Another attendee works with tribal schools in the area, meaning the N8TVs, who also connect to overseas universities, being sovereignties in their own right.  We're a small, intimate group.

There's a tendency to dump technology into a school and leave it to the locals to figure out what to do with it.  Laptops and tablets are exciting, but when the mindscape is impoverished, taking advantage of the tools is far from an automatic process.  Intuition supplies the real upgrades, combined with practice, trial & error.  Error is expected and a part of the feedback cycle.

The introductory Youtube was uncited, I wonder if I can find it anyway.

Albion is in Michigan with 55% drawing down less than $33K.  We're talking about Flint and so on.  Much of the car industry died a flailing death around here.  Nearly 1 in 4 of Michigan children lives in an impoverished household.  A proud school district divvied up the schools, moving 9-12 out of Albion, leaving only K-8 to take advantage of the Title I grants as a feeder.  Marshall High is mostly privileged, with kids bussed in.  K-8 inherited the building (with a swimming pool) that used to be Albion High.

ESEA passed in 1965 by the Johnson   Dinner as well as lunch is offered, as many kids would prefer to stay at school versus return home in the evenings.  Families may prefer that too.  They have a Prometheon board, a music lab, underwater robotics, slate tables, drones, video editing and conferencing equipment.

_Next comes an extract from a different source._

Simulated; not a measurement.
{"property": "adsorption energy", "adsorbate": "Ir(EtCp)(cod)", "adsorbate_name": "(1,5-cyclooctadiene)(ethylcyclopentadienyl)iridium", "adsorbate_formula": "C15H21Ir", "surface": "α-cristobalite SiO₂(101) with 4.9 single silanols per nm²", "series": ["Adsorption of Ir(EtCp)(cod) on the metals, nitrides and oxides that meet in selective deposition, changing the surface"], "definition": "The energy of the slab with one adsorbate, less those of the relaxed clean slab and the free adsorbate, so that a negative one means binding. It has no zero-point, thermal or spin–orbit term.", "method": "Plane-wave PAW DFT, with a dipole correction and Gaussian smearing of 0.01 eV, extrapolated to none. r²SCAN+rVV10 relaxed the slabs at a cutoff of 570 eV with the Γ point. rev-vdW-DF2, RPBE-D3, HSE06-D3 and ωB97M-V are self-consistent single points on those structures, at 510 eV (570 for ωB97M-V). D3 is the dftd3 library's, with zero damping for RPBE and Becke–Johnson damping for HSE06. The free adsorbate is in a box, at Γ, relaxed from a conformer that the learned potential OrbMol chose. The DFT code's cutoffs are the middle of a smooth edge, and its single points have its search for lower electronic states. The slab's runs have no spin, and that with the adsorbate was tested for a magnetic state.", "slab": "The slab was cut from the bulk crystal, with two sheets of tetrahedra. Its lowest layers are held at the bulk's places, and their cut bonds are capped with H. Its top was annealed with the learned potential PET-MAD-S 1.6, and r²SCAN+rVV10 then chose among several forms. Its cell has 64 O, 32 Si and 16 H, and one adsorbate on one side, which is 0.61 per nm².", "search": "The learned potential PET-MAD with D3 and another learned potential proposed poses from 240 starts and 48 further moves. DFT took a few steps in 10 trials, and went on to relax 3. The search was for the whole molecule, and didn't look for its reactions, whose products may lie much lower. Starts were put in contact, so a barrier may lie between the gas and a structure here.", "known_errors": "Against 14 measured energies of small molecules on hydroxylated silica, r²SCAN+rVV10 failed our check. It missed them by 0.51 eV on average (95% of their mean), mostly binding too strongly, and changes between like cases by 0.30 eV (326%). The other methods' errors in the energies were 83% in rev-vdW-DF2, 78% in RPBE-D3, 101% in HSE06-D3 and 93% in ωB97M-V. All but one of those cases set a powder against the best site of a small patch of glass, which has deep hollows and strained Si. They leave out additions across a Si–O bond, by a rule made after the first results. On quartz, the one crystal, r²SCAN+rVV10's error was 5%. None of those adsorbates had Ir. In 76 adsorptions of molecules on silicon and, less often, its oxide and nitride, mostly weak ones, the mean differences from our values corrected to CCSD(T) were 8% (0.05 eV) for r²SCAN+rVV10, 10% for rev-vdW-DF2, 12% for ωB97M-V, 15% for RPBE-D3 and 17% for HSE06-D3. In 70 random cases, two searches that were at least as thorough as this one differed by over 0.05 eV in five (by up to 1.2 eV, or about 50%), and in a sixth only one of them found a minimum with the molecule whole. So a lower structure is missed in a few per cent or more. In 25 cases, 1.3 to 2 times the area moved the energy by 0.02 eV on average (1%), and 0.19 at most. In 27 cases on nine crystalline faces, a slab half as thick again moved it by 0.01 eV on average (1%) and 0.08 at most, but on rutile TiO₂(110) the thickness moved it by up to 0.3 eV (12%).", "adsorption_energy_eV": {"r²SCAN+rVV10": -1.03, "rev-vdW-DF2": -0.9, "RPBE-D3": -0.95, "HSE06-D3": -1.12, "ωB97M-V": -1.08}, "agreement": "The 5 functionals agree on the sign. They span 0.22 eV, or 21% of r²SCAN+rVV10's value.", "log10_of_the_desorption_rate_per_s": {"about": "Only an estimate, which takes the binding energy for the barrier. Its prefactor of 1e16 per second is assumed, and could be off by two or three powers of ten. Each 0.1 eV of error in the energy is about another, and r²SCAN+rVV10 mostly binds too strongly, so the true rate is probably higher, and may lie outside the range. A reaction may come first.", "150 °C": {"r²SCAN+rVV10": 4, "range_over_the_functionals": [3, 5]}, "300 °C": {"r²SCAN+rVV10": 7, "range_over_the_functionals": [6, 8]}}, "in_r²SCAN+rVV10": {"geometry": {"about": "A bond here is a distance within 0.4 Å of the sum of two covalent radii, or 0.3 Å with H.", "binding": "No atom of it is within bonding distance of the surface, and it has no ordinary hydrogen bond.", "pair_that_comes_nearest_to_a_bond_ang": {"adsorbate Ir to surface H": 2.48}, "height_of_its_lowest_C_over_the_outermost_O_ang": 1.17, "its_most_changed_bonds_free_and_adsorbed_ang": {"Ir–C": [[2.231, 2.274], [2.237, 2.273], [2.101, 2.129], [2.281, 2.257]]}, "largest_move_in_the_slab_but_for_H_ang": {"O": 0.43}, "shortest_distance_to_its_periodic_images_ang": 5.03}, "parts_of_the_energy_eV": {"straining_the_slab": 0.17, "straining_the_adsorbate": 0.05, "between_its_periodic_images_without_the_slab": -0.01, "joining_the_two_in_those_shapes": -1.24}, "rVV10's_term_within_the_whole_eV": -0.54, "bader_charges_e": {"net_on_the_adsorbate's_atoms": 0.08}, "dipole_of_the_free_adsorbate_debye": 1.11, "shift_of_the_vacuum_level_on_adsorption_eV": -0.55, "structure": {"about": "In Å, from the slab's nearest atom, with z along the outward normal.", "cell_ang": [[12.857, 0.0, 0.0], [-2.052, 12.692, 0.0], [0.0, 0.0, 32.0]], "adsorbate": ["Ir 3.67 -0.98 2.06", "C 2.39 0.20 0.59", "C 2.53 0.99 1.79", "C 3.13 2.36 1.84", "C 3.45 2.84 3.25", "C 1.95 0.24 2.86", "C 1.48 -1.00 2.33", "C 1.71 -1.01 0.91", "H 2.74 0.50 -0.39", "H 4.02 2.39 1.22", "H 2.42 3.05 1.37", "H 2.54 2.93 3.86", "H 3.92 3.82 3.23", "H 4.12 2.14 3.76", "H 1.88 0.56 3.88", "H 0.96 -1.77 2.89", "H 1.42 -1.79 0.22", "C 5.75 -3.29 1.84", "C 6.25 -2.20 0.87", "C 5.58 -0.86 1.13", "C 5.61 -0.23 2.42", "C 6.35 -0.86 3.60", "C 5.39 -1.68 4.47", "C 4.23 -2.22 3.66", "C 4.38 -2.95 2.43", "H 5.69 -4.24 1.30", "H 6.46 -3.44 2.65", "H 7.34 -2.09 0.92", "H 6.02 -2.50 -0.15", "H 5.56 -0.20 0.27", "H 5.59 0.86 2.42", "H 6.81 -0.08 4.20", "H 7.16 -1.48 3.23", "H 4.97 -1.03 5.24", "H 5.91 -2.49 4.99", "H 3.36 -2.49 4.26", "H 3.61 -3.70 2.23"], "nearest_atoms_of_the_slab": ["H 0.00 0.00 0.00", "H 3.55 -2.60 0.18", "O -0.28 -3.20 -0.91", "O 5.24 3.13 -0.88", "O 3.44 -3.09 -0.66", "O 4.76 -1.17 -1.97", "O 2.18 -1.37 -2.34", "O 1.00 2.03 -1.91", "H -0.56 -3.74 -0.17", "O 7.06 -5.96 -0.50", "H 6.28 -6.50 -0.33", "O 3.51 2.16 -2.64", "H 6.14 3.33 -0.60", "O 5.86 -4.50 -2.38", "Si 3.53 -2.22 -2.03", "O -0.68 0.44 -0.53", "O 5.91 1.17 -2.55", "O 7.28 -1.01 -2.66", "Si 5.81 -0.40 -2.92", "H 3.43 -5.39 -0.78", "O 9.06 0.03 -0.95", "Si -0.27 1.04 -1.98", "Si 2.05 2.80 -2.88", "O 8.46 -4.32 -1.93", "Si 7.20 -5.32 -1.98", "Si 5.06 2.54 -2.38", "H 9.97 0.01 -0.62", "Si 0.99 -1.36 -3.44"]}}, "orbital_levels_from_the_vacuum_eV": {"about": "A thin slab's edges differ from a thick crystal's, and may be those of either face. An empty level within 1.2 eV of the vacuum is left out.", "r²SCAN+rVV10": {"clean_slab_over_the_whole_zone": {"highest_filled": -8.31, "lowest_empty": -1.59}, "free_adsorbate": {"highest_filled": -4.76}, "with_the_adsorbate_on_the_mesh": {"highest_filled": -5.02, "shares_of_those_on_the_adsorbate": [0.93]}}, "HSE06": {"clean_slab_over_the_whole_zone": {"highest_filled": -9.17, "lowest_empty": -1.4}, "free_adsorbate": {"highest_filled": -5.18}, "with_the_adsorbate_on_the_mesh": {"highest_filled": -5.43, "shares_of_those_on_the_adsorbate": [0.93]}}}, "runs_below": "They are those on the slab with its adsorbate, and any that ran out of memory. The references' had like inputs, and are left out with their warnings. The first steps were stopped after six on purpose, which the DFT code can call a failure.", "run_times": ["relaxations with a learned potential, and not DFT (149 atoms): 74 s on one shared H100.", "search for poses with the learned potential PET-MAD-S 1.6.0 and D3 (149 atoms): 2,670 s on 16 vCPUs (AMD EPYC).", "r²SCAN+rVV10 first steps from several poses in the DFT code, 3 runs (149 atoms): 274 to 516 s each on 8 vCPUs (AMD EPYC).", "r²SCAN+rVV10 relaxation, 3 runs (149 atoms): 318 to 482 s each on 8 vCPUs (AMD EPYC).", "run in the DFT code that needed more memory, 2 runs: 135 to 138 s each on 8 vCPUs (AMD EPYC).", "r²SCAN+rVV10 single point, 2 runs (149 atoms): 166 to 226 s each on 16 vCPUs (Intel Xeon).", "rev-vdW-DF2 and RPBE single points (149 atoms): 84 s on 8 vCPUs (AMD EPYC).", "HSE06 single point (149 atoms): 15 s on one H200.", "ωB97M-V single point (149 atoms): 23 s on one H200."]}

STEM is a focus, with "STEM Geekends" a kind of Saturday Academy.  Parents get involved in this sometimes, joining the kids in playing with all these great toyz.  Many kids who wither in the classroom, thrive when allowed to develop skills.  One of the 8th grade girls, with "issues" being stuck in a chair, became the video conferencing avatar.

Any student who completes grades 6-8 at Albion also has a ticket to Albion College.  That works as an incentive.

"Education is the pathway to opportunity" according to a prevalent ideology, advertised as a gap closer.

Geeks are attracted to work in schools with lots of toys.  Getting some server racks in the school, and allowing multiple operating systems for those eager to dive into C language underpinnings, is what Earlham College offers.  That's prototypical of tomorrow's high school perhaps.  With distance education, it's easier to bootstrap the student body.

Distance Education allows over-achieving kids, frustrated with being held back, to move a lot faster if given the opportunity to do so.  A primary function of classroom based learning is to discourage both ends of the Bell Curve and pander to the middle.  The curricula they need are out there.